Stuff that Happens
Stuff that happens before the play
- Twelve years ago, Prospero, the Duke of Milan, was pushed from his throne by his brother, Antonio, with the help of Alonso, King of Naples, and the King’s brother, Sebastian.
- Cast adrift with his daughter, Miranda, Prospero landed on an island, where, by the use of his magic, he has ruled over the native Caliban and the spirit Ariel.
- Hearing that his enemies are at sea, Prospero has told Ariel to raise a storm that will shipwreck them upon the isle and allow him to work his revenge.
Stuff that happens during the play
- On the island, the shipwrecked travelers are separated: Alonso, the King, searches for his son Ferdinand, feared drowned; Sebastian plots to kill his brother and usurp the crown of Naples.
- The drunken butler, Stephano, and the jester, Trinculo, are persuaded by Caliban to kill Prospero.
- Ferdinand meets Miranda and they fall in love.
- Prospero sets heavy tasks to test Ferdinand and then presents the young couple with a betrothal masque celebrating chastity and the blessings of marriage.
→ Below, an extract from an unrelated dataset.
With r2SCAN meta-GGA, we obtain for v$_{\mathrm{Ni}}$ (q = 0) in Ti$_{3}$CoNi$_{2}$Pt$_{6}$ (#123) (Ni-rich) a defect formation energy of 1.49 eV.

With r2SCAN meta-GGA, we obtain for v$_{\mathrm{O}}$ (q = 0) in TlBa$_{2}$NbO$_{6}$ (#225) (O-rich) a defect formation energy of 2.52 eV.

- Forgiveness, freedom, and a brave new world ensue.
Notes from the Director
before directing the tempest for the first time
Last season at the Globe I wrote in the program about that “scene in which Troilus and Cressida fall in love.” By the time our rehearsals were over I had decided that they never were in love, simply infatuated. So program notes are hard – you never know what you are going to discover once rehearsals begin.
I’m fairly sure of this though: the longer I work on Shakespeare’s plays the more I feel that clarity for the audience is achieved when the thoughts of each of the characters are fully realized. Shakespeare’s words are incomparable, but there, before the words, are these thoughts that give rise to the words.
If we can bring theses “thoughts” to life, you will follow everything. I hope that when the play is over, you might even say “Well that was so clear; but you’ve modernized the text haven’t you?” when we will have done no such thing!
“Clarity” doesn’t mean explaining everything and erasing the play’s ambiguities. Shakespeare is drawn to paradoxes and problems: jealousy, ambition, desire, unfaithfulness; weakness rather than strength; selfishness rather than putting others first. His characters are all multi-faceted and ambiguous in many ways.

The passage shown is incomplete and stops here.